Issue a warning “-np better written as -p”
Preamble
Author:
Sponsor: Nicholas Clark <NWCLARK>
ID: 0003
Status: Rejected
Abstract
perlrun
says A -p overrides a
-n switch.
We warn for other overrides, such as variables declared twice. To be
consistent we should warn for this one, if -w
is on the
command line.
Motivation
We explicitly document that -p
overrides
-n
. Calling the perl
binary with both is not
correct - the -n
will be ignored. We could help users
better by reporting their mistake to them, if they have opted into
warnings.
Rationale
For code, where what is written cannot make sense, we issue warnings. This is a similar case, just with command line flags
- Issuing a warning would make a programmer aware of the problem
- Issuing a warning would be consistent with our other use of warnings
Specification
Invoking perl
with all three of -p
,
-w
and -n
in any order or grouping should
issue the warning
-np better written as -p
Backwards Compatibility
This is hard to assess.
We can search CPAN for representative use of Perl
code. With the demise of Google codesearch, there isn’t
a good way to search for command-line use cases of perl
. Is
it viable to search Debian’s source archives? Or the FreeBSD ports
tree?
Issuing a warning might break existing users’ code, and they would be grumpy, because it was working, it would still work without a trapped warning, and we have no intention of changing the behaviour
It might “break” existing code, where users view “you’re making new noise” as breakage, but (of course) everything still works.
It might not make much difference - do we have any feel for how many
scripts invoking perl
as a command-line better
sed/better awk actually use -w
at
all?
Security Implications
It’s unclear whether there is any (direct) security implication.
Examples
I believe that it’s exhaustively covered in the Specification.
Future Scope
We don’t intend to make this warning “fatal”.
Rejected Ideas
The PSC thanks the author for making a useful suggestion, but has decided that this change is not worth making.

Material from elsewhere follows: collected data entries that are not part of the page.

1. amorphous Nb0.6Hf0.4O2.3 on GaN: ML-r²SCAN with hybrid band edges (remark: a learned potential made the glass; this method failed a lab check) ΔEc (barrier for electrons) 0.98 eV
2. Hf₀.₇Ge₀.₃O₂/4H-SiC stack: ML-r²SCAN with hybrid band edges (remark: a learned potential made the glass; this method failed a lab check) ΔEc (barrier for electrons) 0.83 eV
3. amorphous B2Si2O7 on GaAs: ML-r²SCAN with hybrid band edges (remark: a learned potential made the glass; this method failed a lab check) ΔEc (barrier for electrons) 4.18 eV
4. amorphous Ta0.9B0.1O2.4 on monolayer MoS2: ML-r²SCAN with hybrid band edges (remark: a learned potential made the glass; this method failed a lab check) ΔEc (barrier for electrons) 1.10 eV
5. amorphous Be0.8Ta0.2O1.11N0.12 on Si: ML-r²SCAN with hybrid band edges (remark: a learned potential made the glass; this method failed a lab check) ΔEc (barrier for electrons) 1.37 eV
6. Pr₀.₇Ba₀.₃O₀.₈₂N₀.₃₅/single-layer WS₂ stack: ML-r²SCAN with hybrid band edges (remark: a learned potential made the glass; this method failed a lab check; 4f levels left out) ΔEc (barrier for electrons) 1.73 eV
7. Ti₀.₆Si₀.₄O₂/single-layer MoSe₂ stack: ML-r²SCAN with hybrid band edges (remark: a learned potential made the glass; this method failed a lab check) ΔEc (barrier for electrons) 0.57 eV
8. Si₀.₅Y₀.₅O₁.₅N₀.₁₇/4H-SiC stack: ML-r²SCAN with hybrid band edges (remark: a learned potential made the glass; this method failed a lab check) ΔEc (barrier for electrons) 1.51 eV
9. Al₀.₆Mg₀.₄O₁.₃/4H-SiC stack: ML-r²SCAN with hybrid band edges (remark: a learned potential made the glass; this method failed a lab check) ΔEc (barrier for electrons) 0.69 eV
10. amorphous Ta0.9V0.1O2.5 on Si: ML-r²SCAN with hybrid band edges (remark: a learned potential made the glass; this method failed a lab check) ΔEc (barrier for electrons) 0.53 eV
11. amorphous Al0.5P0.5O1.45N0.36 on 4H-SiC: ML-r²SCAN with hybrid band edges (remark: a learned potential made the glass; this method failed a lab check) ΔEc (barrier for electrons) 2.45 eV
12. amorphous Hf0.9Lu0.1O1.95 on GaN: ML-r²SCAN with hybrid band edges (remark: a learned potential made the glass; this method failed a lab check) ΔEc (barrier for electrons) 1.86 eV
13. Hf₀.₅Sc₀.₅O₁.₅N₀.₁₇/single-layer MoS₂ stack: ML-r²SCAN with hybrid band edges (remark: a learned potential made the glass; this method failed a lab check) ΔEc (barrier for electrons) 2.42 eV
14. La₀.₈Nb₀.₂O₁.₇/single-layer WSe₂ stack: ML-r²SCAN with hybrid band edges (remark: a learned potential made the glass; this method failed a lab check) ΔEc (barrier for electrons) 2.71 eV
15. amorphous ZrS2 on Ge: ML-r²SCAN with hybrid band edges (remark: a learned potential made the glass; this method failed a lab check) ΔEc (barrier for electrons) 1.25 eV
16. ThTiO₄/GaSb stack: ML-r²SCAN with hybrid band edges (remark: a learned potential made the glass; this method failed a lab check) ΔEc (barrier for electrons) 1.54 eV
17. ZnO/GaAs stack: ML-r²SCAN with hybrid band edges (remark: a learned potential made the glass; this method failed a lab check) ΔEc (barrier for electrons) -0.55 eV
18. Gd₀.₇Ba₀.₃O₀.₉₈N₀.₂₅/4H-SiC stack: ML-r²SCAN with hybrid band edges (remark: a learned potential made the glass; this method failed a lab check) ΔEc (barrier for electrons) -0.38 eV
19. Si₀.₆Be₀.₄O₁.₆/4H-SiC stack: ML-r²SCAN with hybrid band edges (remark: a learned potential made the glass; this method failed a lab check) ΔEc (barrier for electrons) 2.68 eV
20. Nd₀.₈Zr₀.₂O₁.₆/Si stack: ML-r²SCAN with hybrid band edges (remark: a learned potential made the glass; this method failed a lab check; 4f levels left out) ΔEc (barrier for electrons) 1.72 eV
21. amorphous In1O0.91N0.39 on Ga2AsSb: ML-r²SCAN with hybrid band edges (remark: a learned potential made the glass; this method failed a lab check) ΔEc (barrier for electrons) -0.74 eV
22. amorphous La0.8Sm0.2O1.5 on SiGe: ML-r²SCAN with hybrid band edges (remark: a learned potential made the glass; this method failed a lab check; 4f levels left out) ΔEc (barrier for electrons) 2.11 eV
23. Si₀.₆Sc₀.₄O₁.₈/Si stack: ML-r²SCAN with hybrid band edges (remark: a learned potential made the glass; this method failed a lab check) ΔEc (barrier for electrons) 2.25 eV
24. Zr₀.₆Y₀.₄O₁.₈/single-layer MoS₂ stack: ML-r²SCAN with hybrid band edges (remark: a learned potential made the glass; this method failed a lab check) ΔEc (barrier for electrons) 2.69 eV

The discussion was useful. We note
- https://codesearch.debian.net/ lets one search for typical
command-line invocations of
perl
. This is useful when considering changes to options or option parsing. - Command line options are processed as a result of all of
- Actual command line options
- Options found on a
#!
line - Options in
PERL5OPT
Hence “combinations” of options might have happened as a result of the internal unification of these, not because the programmer wrote something directly.
Using -p
and -n
is not causing one to be
ignored. “-p” is “-n and also more”. The gain to not writing both is
saving a single (or perhaps 2-3) keystrokes. If the user has written
both, their program will work just as well as one with only one.
Removing one would require more work. Also, we’d need a
warning message sufficiently clear that the user knew, immediately, to
go remove the “n”, but also that no change was really
required. The benefit is very close to nil.
This is not the same as the @F[1]
warning. A simple test case doesn’t suggest this:
$ perl -wE 'our @A = (1,2,3); say @A[0]'
Scalar value @A[0] better written as $A[0] at -e line 1.
1
But there is a massively important one that’s demonstrated by a different code snippet:
$ perl -wE 'our @A; @A[0] = foo(); sub foo { warn wantarray ? "1\n" : "0\n" }'
1
$ perl -wE 'our @A; $A[0] = foo(); sub foo { warn wantarray ? "1\n" : "0\n" }'
0
Using @A[0]
creates a list context. Using
$A[0]
creates a scalar context. It’s a setup for
potentially deep confusion based on sigil variance, worth the
warning.
Open Issues
Copyright
Copyright (C) 2021, Nicholas Clark
This document and code and documentation within it may be used, redistributed and/or modified under the same terms as Perl itself.